Hold your horses! The day John L. Sullivan was nearly killed by a runaway nag
The great John L Sullivan was a pal and admirer of the mighty little ring warrior Terry McGovern - but the friendship almost cost him his life.
The retired Boston Strong Boy befriended 'Terrible' Terry as the youngster rampaged through the bantamweight and featherweight divisions in the late 19th and early 20th century.
McGovern battered his way to world titles in both classes, in 1899 and 1900 respectively, and in his pomp was renowned for a hard-hitting, fast and aggressive style which overwhelmed opponents.
It’s easy to see why the no-nonsense heavyweight icon took a shine to the fearless pocket dynamo - particularly as some newspapers described 5ft 3in tall McGovern as a miniature Sullivan.
But the admiration nearly had catastrophic consequences one cold and snowy day in Connecticut when he hired a horse and sleigh and set off to go and visit his young friend at his training camp.
Amid chaotic scenes the horse broke free from the sleigh, heaving Sullivan into the air and then dragging the burly ex-champion at high speed along the road on his belly when he stubbornly refused to relinquish the reins.
The drama only ended when Sullivan hurtled into a snowdrift in front of horrified onlookers who were convinced he must be dead - but the ageing fight veteran somehow survived unscathed.
The incident was revealed by sportswriter Bob Edgren in the New York Evening World newspaper following McGovern’s death in February 1918.
It’s not clear exactly when it happened but it occurred at some point when McGovern was getting into shape at the noted Bond’s Dock training camp on the Housatonic River at Stratford which was run by mustachioed former schooner captain John C Bond.
Edgren said: “Terry McGovern and John L Sullivan were great friends. Sullivan always liked a fighter who had no fear. Lack of fear made McGovern great.
“It was Terry who first told me the story about a visit of John L Sullivan’s to Terry’s training quarters at Captain Bond’s place near Bridgeport.
“The story amused Terry. He laughed and chuckled during the telling.”
According to Edgren, McGovern recalled: “John L. heard I was training at Captain Bond’s and he started out to see me.
“John hired a sleigh at a livery stable and drove down the street. When he’d gone a little way the tugs broke and the horse went out of the shafts, leaving the sleigh behind.
“John had the reins wrapped around his wrists and the horse pulled him over the dashboard and dragged him through the snow.
“Then the horse got scared and ran away. John slid along the snow on his belly until he stuck in a big drift and the horse stopped.
“A lot of guys ran up. They thought John was killed. After they dragged him out and stood him up on his feet and found he wasn’t hurt somebody asked him why he didn’t let go.
“’Let go hell!’, says John, ‘I never let go!’ And he got his horse harnessed and came along to Bond’s.
“He told me about it himself and he told me never to let go either.”

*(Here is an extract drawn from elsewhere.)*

DFT results

With r2SCAN+rVV10, we obtain for orthorhombic CsNdHgSe₃ (Cmcm) a mean phonon frequency (Cs) of 55 cm-1, a mean phonon frequency (Nd) of 99 cm-1, a mean phonon frequency (Hg) of 66 cm-1 and a mean phonon frequency (Se) of 130 cm-1. With DFT-r2SCAN, we obtain for orthorhombic Sc₂Te (Pnma) a mean phonon frequency (Sc) of 180 cm-1 and a mean phonon frequency (Te) of 117 cm-1. Calculations on zinc-blende CoN with DFT-r2SCAN yield a mean phonon frequency (Co) of 222 cm-1 and a mean phonon frequency (N) of 512 cm-1. Calculations on monoclinic CoGeO₃ with r2SCAN+U yield a mean phonon frequency (Co) of 206 cm-1, a mean phonon frequency (Ge) of 295 cm-1 and a mean phonon frequency (O) of 476 cm-1. Calculations on CuNiGaF6 (P-31c) with r2SCAN+U yield a mean phonon frequency (Cu) of 101 cm-1, a mean phonon frequency (Ni) of 229 cm-1, a mean phonon frequency (Ga) of 249 cm-1 and a mean phonon frequency (F) of 306 cm-1. Calculations on rhombohedral Nb₂Ru₃Ge₂ (R3m) with DFT-r2SCAN yield a mean phonon frequency of 188 cm-1, a Debye temperature of the mean phonon frequency of 361 K, a widest phonon gap of 0 cm-1, a zero point energy of 35.0 meV/atom and an isochoric specific heat at 298 K of 0.256 J/(g K). Calculations on orthorhombic EuBi₂S₄ (Pnma) with DFT-r2SCAN yield a mean phonon frequency (Eu) of 78 cm-1, a mean phonon frequency (Bi) of 71 cm-1 and a mean phonon frequency (S) of 192 cm-1. With DFT-r2SCAN, we obtain for TeSeO4 (Cc) a mean phonon frequency (Te) of 170 cm-1, a mean phonon frequency (Se) of 245 cm-1 and a mean phonon frequency (O) of 399 cm-1. Calculations on Ba4LaMn3O12 (R-3m) with r2SCAN+U yield a mean phonon frequency of 287 cm-1, a Debye temperature of the mean phonon frequency of 551 K, a widest phonon gap of 101 cm-1, a zero point energy of 53.4 meV/atom and an isochoric specific heat at 298 K of 0.394 J/(g K). With DFT-r2SCAN, we obtain for FeB-type MnB a mean phonon frequency (Mn) of 280 cm-1 and a mean phonon frequency (B) of 594 cm-1. Calculations on cubic MgAlF₆ (Fm3̄m) with DFT-r2SCAN yield a mean phonon frequency of 298 cm-1, a Debye temperature of the mean phonon frequency of 571 K, a widest phonon gap of 90 cm-1, a zero point energy of 55.4 meV/atom and an isochoric specific heat at 298 K of 0.991 J/(g K). Calculations on monoclinic Bi₇O₅F₁₁ (C2) with DFT-r2SCAN yield a mean phonon frequency (Bi) of 107 cm-1, a mean phonon frequency (O) of 413 cm-1 and a mean phonon frequency (F) of 218 cm-1. With DFT-r2SCAN, we obtain for anti-CdI2-type Ti2O (P-3m1) a mean phonon frequency (Ti) of 258 cm-1 and a mean phonon frequency (O) of 418 cm-1. With r2SCAN+rVV10, we obtain for tetragonal Ag₂ZnSiTe₄ (I4̄) a mean phonon frequency (Ag) of 80 cm-1, a mean phonon frequency (Zn) of 137 cm-1, a mean phonon frequency (Si) of 314 cm-1 and a mean phonon frequency (Te) of 112 cm-1. Calculations on monoclinic K₂Ti₄O₉ (C2/m) with DFT-r2SCAN yield a mean phonon frequency (K) of 121 cm-1, a mean phonon frequency (Ti) of 329 cm-1 and a mean phonon frequency (O) of 432 cm-1. With DFT-r2SCAN, we obtain for monoclinic Na₂BeB₂O₅ (C2/c) a mean phonon frequency (Na) of 194 cm-1, a mean phonon frequency (Be) of 677 cm-1, a mean phonon frequency (B) of 923 cm-1 and a mean phonon frequency (O) of 526 cm-1. Calculations on orthorhombic SrPdIn₂ (Cmcm) with DFT-r2SCAN yield a mean phonon frequency (Sr) of 103 cm-1, a mean phonon frequency (Pd) of 106 cm-1 and a mean phonon frequency (In) of 99 cm-1. Calculations on Ba6PtRu2O12Cl2 (P-3m1) with DFT-r2SCAN yield a mean phonon frequency (Ba) of 95 cm-1, a mean phonon frequency (Pt) of 194 cm-1, a mean phonon frequency (Ru) of 264 cm-1, a mean phonon frequency (O) of 390 cm-1 and a mean phonon frequency (Cl) of 109 cm-1. With DFT-r2SCAN, we obtain for monoclinic Ag₂SiS₃ (P2₁/c) a mean phonon frequency (Ag) of 65 cm-1, a mean phonon frequency (Si) of 381 cm-1 and a mean phonon frequency (S) of 251 cm-1. Calculations on monoclinic Na(CH₄ON₂)Cl·H₂O (C2) with r2SCAN+rVV10 yield a mean phonon frequency (Na) of 184 cm-1, a mean phonon frequency (C) of 1002 cm-1, a mean phonon frequency (O) of 431 cm-1, a mean phonon frequency (N) of 627 cm-1, a mean phonon frequency (H) of 1686 cm-1 and a mean phonon frequency (Cl) of 130 cm-1. Calculations on tetragonal ZnInGaTe₄ (I4̄) with r2SCAN+rVV10 yield a mean phonon frequency (Zn) of 136 cm-1, a mean phonon frequency (In) of 118 cm-1, a mean phonon frequency (Ga) of 161 cm-1 and a mean phonon frequency (Te) of 107 cm-1. Calculations on tetragonal ordered Rb₀.₅K₀.₅NaS (P4mm) with r2SCAN+rVV10 yield a mean phonon frequency (Rb) of 77 cm-1, a mean phonon frequency (K) of 97 cm-1, a mean phonon frequency (Na) of 182 cm-1 and a mean phonon frequency (S) of 172 cm-1. With r2SCAN+rVV10, we obtain for Pd2Se3 (Cmcm) a mean phonon frequency (Pd) of 145 cm-1 and a mean phonon frequency (Se) of 160 cm-1. Calculations on tetragonal Ca₂LaAgF₈ (I4/mmm) with DFT-r2SCAN yield a mean phonon frequency (Ag) of 91 cm-1, a mean phonon frequency (Ca) of 214 cm-1, a mean phonon frequency (La) of 144 cm-1 and a mean phonon frequency (F) of 254 cm-1. Calculations on perovskite SrGeO₃ with DFT-r2SCAN yield a mean phonon frequency (Sr) of 155 cm-1, a mean phonon frequency (Ge) of 273 cm-1 and a mean phonon frequency (O) of 411 cm-1. Calculations on orthorhombic AgCuS (Cmcm) with DFT-r2SCAN yield a mean phonon frequency (Ag) of 75 cm-1, a mean phonon frequency (Cu) of 120 cm-1 and a mean phonon frequency (S) of 263 cm-1. With r2SCAN+rVV10, we obtain for orthorhombic Ba(SCN)Cl·H₂O (Pnma) a mean phonon frequency (Ba) of 89 cm-1, a mean phonon frequency (C) of 751 cm-1, a mean phonon frequency (O) of 347 cm-1, a mean phonon frequency (N) of 542 cm-1, a mean phonon frequency (H) of 1611 cm-1 and a mean phonon frequency (S) of 229 cm-1. Calculations on orthorhombic ordered Hg₀.₂₅Cd₀.₇₅O (Pmn2₁) with DFT-r2SCAN yield a mean phonon frequency (Hg) of 66 cm-1, a mean phonon frequency (Cd) of 118 cm-1 and a mean phonon frequency (O) of 376 cm-1. With DFT-r2SCAN, we obtain for monoclinic ZnGeAsP (Cc) a mean phonon frequency (Zn) of 153 cm-1, a mean phonon frequency (Ge) of 195 cm-1, a mean phonon frequency (As) of 185 cm-1 and a mean phonon frequency (P) of 308 cm-1. With DFT-r2SCAN, we obtain for hexagonal Tl₃Ga₉O₂S₁₃ (P6̄) a mean phonon frequency (Tl) of 29 cm-1, a mean phonon frequency (Ga) of 193 cm-1, a mean phonon frequency (O) of 452 cm-1 and a mean phonon frequency (S) of 249 cm-1. Calculations on orthorhombic LiY₂Ti₂O₅S₂ (Immm) with DFT-r2SCAN yield a mean phonon frequency (Li) of 361 cm-1, a mean phonon frequency (Y) of 152 cm-1, a mean phonon frequency (Ti) of 308 cm-1, a mean phonon frequency (O) of 399 cm-1 and a mean phonon frequency (S) of 238 cm-1. Calculations on orthorhombic Ca₂MnAlSe₅ (Cmc2₁) with DFT-r2SCAN yield a mean phonon frequency (Ca) of 151 cm-1, a mean phonon frequency (Mn) of 160 cm-1, a mean phonon frequency (Al) of 307 cm-1 and a mean phonon frequency (Se) of 127 cm-1.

Edgren added: “Terry didn’t need the advice - he never ‘let go’ in a fight in his life.”
Sullivan appears to have suffered no long term effects from his experience but it’s interesting to note what one former opponent once said of him.
Renowned old-time middleweight 'Professor' Mike Donovan, who had his nose broken in an exhibition bout with a young, up and coming Sullivan, said: “It wasn’t boxing. It was like being hit by a runaway horse.”
What a cruel irony it would have been if the man whose style of fighting was likened to a runaway horse had met a premature end at the hands of one.